We've built an es cluster and indexed our data. How do i benchmark this cluster?
Suppose we already have our tracks, we only want to evaluate search latency and that we know the throughput we'll need.
Do i use the rally daemon with a custom configuration to build another cluster from scratch? And if this is the best option, do i index all, or some part of data, in it?
Or do i use the benchmark-only pipeline to evaluate the existent cluster?
Is there any measure that i can't get with the second option, in regarding with search latency, that is relevant and i should be considering when configuring my cluster?
If you want to benchmark an existing cluster you should use the benchmark-only pipeline. Make sure of course that you don't run Rally on the same machine as any of the Elasticsearch nodes (while at it, also make sure you've familiarized yourself with the basic benchmarking gotchas eloquently depicted in the 7 deadly sins of benchmarking presentation).
If there are issues with scalability of the load driver (highly doubtful, since you want to evaluate search latency rather than indexing throughput) you can consider distributing the load driver across several machines.
Thank you, for your response, I've watched the video Benchmarking Elasticsearch with Rally, but didn't know this presentation. We are starting our process of benchmark, in future certainly we'll need to deal with indexing too, thanks for the tips.
Suppose tha we run our track and don't get the desired latency. How will we modify the cluster based on our results? From what i understood reading the docs, with benchamark-only we don't have telemetry devices measures.

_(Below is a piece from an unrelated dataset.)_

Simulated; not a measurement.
{"material": "F-43m CdS(110) on F-43m InAs(110)", "family": "junctions of semiconductors and insulators", "design": {"substrate": "InAs", "film": "CdS F-43m", "fit": 1}, "method": "One abrupt interface between two stoichiometric slabs in vacuum, at 0 K, with the film strained to the substrate. Indices are on the axes of each space group's standard setting. Each crystal was relaxed beforehand in r²SCAN+rVV10 in VASP. The learned potential PET-MAD ranked its faces and endings, and with D3 chose the arrangement, and but for magnetic metals and some other magnets set the film's thinning and inner displacements and each slab's far face, which DFT holds as they are. r²SCAN+rVV10 in our DFT code (PAW, 480 eV, dipole correction) relaxed up to 6 Å on each side of the interface, and the same atoms of each slab alone, for up to three pairs of endings. The values are those of the pair with the highest work of separation less the cost of its two cuts, which is the potential's less what the bare slabs gain in DFT. Band edges are those of the unstrained bulk crystals in HSE06, plus any spin–orbit shift from r²SCAN in VASP, lined up by the atoms' potentials in each slab's middle, and followed to the interface along any field there.", "check_against_measurements": {"summary": "The valence offsets were compared with published measurements on 103 pairs, whatever face was measured, and the conduction offsets on 40, many of them derived from measured gaps. They were 0.91 and 0.93 eV off (root mean square). Half of the valence offsets were within 0.38 eV, but 19 missed by over 1 eV, and the worst by 3.9 eV. Sorted afterwards, those with a face that is said to be made neutral by a partly filled plane, or with a warning of a field, did no better than predicting no change, and those with a gap of over 6 eV were about 1.2 eV off. The work and the dipole are unchecked. About a fifth of the library was added after this comparison: most of its magnets, ordered alloys and semimetals, every crystal of over 24 atoms, and those with Pr, Nd or a noble gas.", "properties": {"valence offset": {"bar": "missed, with a mean error in a change of 0.92 eV, against a bar of 0.35 and 1.76 for predicting no change", "least_change_taken_as_resolved": "0.95 eV"}, "conduction offset": {"bar": "missed, with a mean error in a change of 0.70 eV, against a bar of 0.35 and 1.42 for predicting no change", "least_change_taken_as_resolved": "0.95 eV"}}}, "known_limit": "Our DFT code often warns that a k-mesh, which is shifted off Γ, lacks the crystal's symmetry. For 107 bulk crystals with that warning, the HSE06 gaps were within 0.1 eV of VASP's. Its effect on the slabs is untested.", "warnings": ["Nothing tests how far the two crystals would react in time, or whether this interface could be grown. Other faces, endings or oxygen contents can give very different values."], "caution": "Some of these results are doubtful; see the notes after them.", "substrate": {"formula": "InAs", "space_group": "F-43m", "lattice_lengths_A": [6.088, 6.088, 6.088], "face": "(110)", "cells_in_the_ending": 1, "outer_planes_before_relaxing": "InAs, InAs at 2.2 Å", "on_the_relaxed_bare_face": "each element's outermost atom lies at a depth of 0.0 Å for As and 0.7 Å for In", "hse06_gap_eV": 0.29, "r2scan_rvv10_gap_without_spin_orbit_coupling_eV": 0.12, "spin_orbit_coupling_included": true, "bare_ionisation_energy_eV": 5.13, "bare_electron_affinity_eV": 4.84}, "film": {"formula": "CdS", "space_group": "F-43m", "lattice_lengths_A": [5.862, 5.862, 5.862], "face": "(110)", "cells_in_the_ending": 1, "outer_planes_before_relaxing": "CdS, CdS at 2.1 Å", "on_the_relaxed_bare_face": "each element's outermost atom lies at a depth of 0.0 Å for S and 0.6 Å for Cd", "note": "The lattice lengths are the unstrained crystal's, and the bare levels the strained film's.", "hse06_gap_eV": 2.11, "r2scan_rvv10_gap_without_spin_orbit_coupling_eV": 1.5, "spin_orbit_coupling_included": true, "bare_ionisation_energy_eV": 6.7, "bare_electron_affinity_eV": 4.59}, "fit": "1 cell of CdS(110) on 1 of InAs(110), with [1-10] along [1-10], in 26.2 Å² and 44 atoms; the film is strained by +3.9% and +3.9% in the plane and −3.8% along its normal", "values": {"valence_offset_eV": -1.31, "conduction_offset_eV": 0.51, "work_of_separation_J_per_m2": 1.2, "shortest_distance_across_A": 2.56, "interface_dipole_eV": 0.25, "alignment": "straddling (type I), with the lower conduction edge in InAs and the higher valence edge in InAs"}, "standard_errors": {}, "definitions": {"valence_offset_eV": "The film's valence edge less the substrate's.", "conduction_offset_eV": "The film's conduction edge less the substrate's.", "work_of_separation_J_per_m2": "The energy to part the interface into two relaxed slabs, with the film still strained.", "shortest_distance_across_A": "The shortest distance between an atom of the substrate and one of the film.", "interface_dipole_eV": "How far joining raises the film's levels against the substrate's, from where a common vacuum level puts them."}, "search": ["the learned potential PET-MAD, with D3's dispersion, relaxed 32 placings, and has a work of separation of 1.17 J/m² for this one", "InAs ends, before relaxing and in one cell of its face, in InAs, InAs at 2.2 Å", "CdS ends, before relaxing and in one cell of its face, in CdS, CdS at 2.1 Å"], "other_endings": [], "bonding": "shortest distance across 2.56 Å (S–In, the film's atom first); contacts within 1.17 times their covalent radii and 0.7 Å of both atoms' shortest: S–In 3.8 per nm² at 2.56 Å, Cd–As 3.8 per nm² at 2.62 Å", "structure": {"cell_A": [[4.305, 0.0, 0.0], [0.0, 6.088, 0.0], [0.0, 0.0, 57.6]], "symbols": "In As In As In As In As In As In As In As In As In As In As In As Cd S Cd S Cd S Cd S Cd S Cd S Cd S Cd S Cd S Cd S Cd S", "substrate_atoms": 22, "positions_from_the_learned_potential_A": [[0.0, 0.43, 7.64], [2.16, 1.72, 6.91], [2.16, 3.03, 9.22], [0.01, 4.55, 9.34], [0.0, 0.02, 11.5], [2.16, 1.55, 11.44], [2.15, 3.04, 13.61], [0.0, 4.57, 13.61], [4.3, 6.09, 15.76], [2.15, 1.52, 15.76], [2.15, 3.04, 17.92], [4.3, 4.57, 17.92], [0.0, 0.0, 20.07], [2.15, 1.52, 20.07], [2.15, 3.04, 22.22], [0.0, 4.57, 22.22], [4.3, 6.09, 24.37], [2.15, 1.52, 24.36], [2.15, 3.03, 26.5], [0.0, 4.55, 26.52], [4.3, 0.08, 28.6], [2.15, 1.58, 28.67], [2.17, 3.78, 50.1], [0.02, 4.87, 50.69], [0.02, 0.34, 48.71], [2.17, 1.76, 48.6], [2.17, 3.37, 46.58], [0.01, 4.8, 46.65], [0.01, 0.29, 44.64], [2.16, 1.73, 44.64], [2.17, 3.34, 42.65], [0.01, 4.77, 42.65], [0.01, 0.29, 40.65], [2.16, 1.73, 40.65], [2.17, 3.34, 38.66], [0.01, 4.77, 38.66], [0.01, 0.29, 36.67], [2.16, 1.73, 36.67], [2.16, 3.35, 34.7], [0.01, 4.77, 34.67], [0.01, 0.32, 32.7], [2.16, 1.72, 32.72], [2.15, 3.25, 30.66], [0.0, 4.74, 30.72]], "relaxed_positions_A": [[0.0, 0.43, 7.64], [2.16, 1.72, 6.91], [2.16, 3.03, 9.22], [0.01, 4.55, 9.34], [0.0, 0.02, 11.5], [2.16, 1.55, 11.44], [2.15, 3.04, 13.61], [0.0, 4.57, 13.61], [4.3, 6.09, 15.76], [2.15, 1.52, 15.76], [2.15, 3.04, 17.92], [4.3, 4.57, 17.92], [0.0, 0.0, 20.07], [2.15, 1.52, 20.07], [2.15, 3.04, 22.22], [0.0, 4.57, 22.22], [4.3, 6.08, 24.37], [2.15, 1.51, 24.36], [2.15, 3.02, 26.51], [-0.0, 4.55, 26.53], [4.3, 0.08, 28.6], [2.15, 1.57, 28.69], [2.17, 3.79, 50.12], [0.02, 4.87, 50.71], [0.02, 0.34, 48.73], [2.17, 1.76, 48.62], [2.16, 3.37, 46.59], [0.01, 4.81, 46.67], [0.01, 0.29, 44.66], [2.16, 1.73, 44.66], [2.16, 3.34, 42.67], [0.01, 4.77, 42.66], [0.01, 0.29, 40.67], [2.16, 1.73, 40.67], [2.16, 3.34, 38.68], [0.01, 4.77, 38.68], [0.01, 0.29, 36.69], [2.16, 1.73, 36.68], [2.16, 3.36, 34.71], [0.01, 4.78, 34.69], [0.0, 0.32, 32.7], [2.16, 1.72, 32.74], [2.15, 3.27, 30.68], [0.0, 4.74, 30.73]], "largest_force_eV_per_A": 0.016}, "notes_on_the_results": {"warnings": ["r²SCAN all but closes InAs's gap, so its edges are less sure."]}, "run_times": ["structure search with the learned potential PET-MAD and D3 (44 atoms): 99 s on 16 vCPUs (Intel Xeon).", "r²SCAN+rVV10 potentials and edges of a bulk crystal in our DFT code, 2 runs (2 atoms): 4 to 13 s each on 16 vCPUs (AMD EPYC, Intel Xeon).", "HSE06 band edges of a bulk crystal in our DFT code, 2 runs (2 atoms): 6 to 7 s each on 16 vCPUs (AMD EPYC, Intel Xeon).", "r²SCAN+rVV10 relaxation of a slab in our DFT code, 3 runs (22 to 44 atoms): 27 to 62 s each on 16 vCPUs (AMD EPYC, Intel Xeon).", "r²SCAN+rVV10 single point of a slab in our DFT code, 3 runs (22 to 44 atoms): 12 to 60 s each on 16 vCPUs (AMD EPYC)."]}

In the benchmark-only scenario, will we have to guess which configuration to tweak? Like make a priority list of changes and rerun the benchmark with each one?
For instance:
First increase the heap, and then run the track again
Work on number of shards or size of each one, and then run the track again
If you have a search use case it might be worthwhile looking at the methodology described in this old ElasticON talk. As queries are executed single threaded against each shard, the first step is often to see how search latency depends on shard size. Make sure you vary queries so you do not get all cached. Once you find a good shard size (or range) you set up a cluster and see how many nodes you need in order to handle all your data (generally with one replica). You can now see how much query throughput this small cluster can handle while responding within SLA. Once you have established this you can scale out nodes and replicas to handle larger throughput.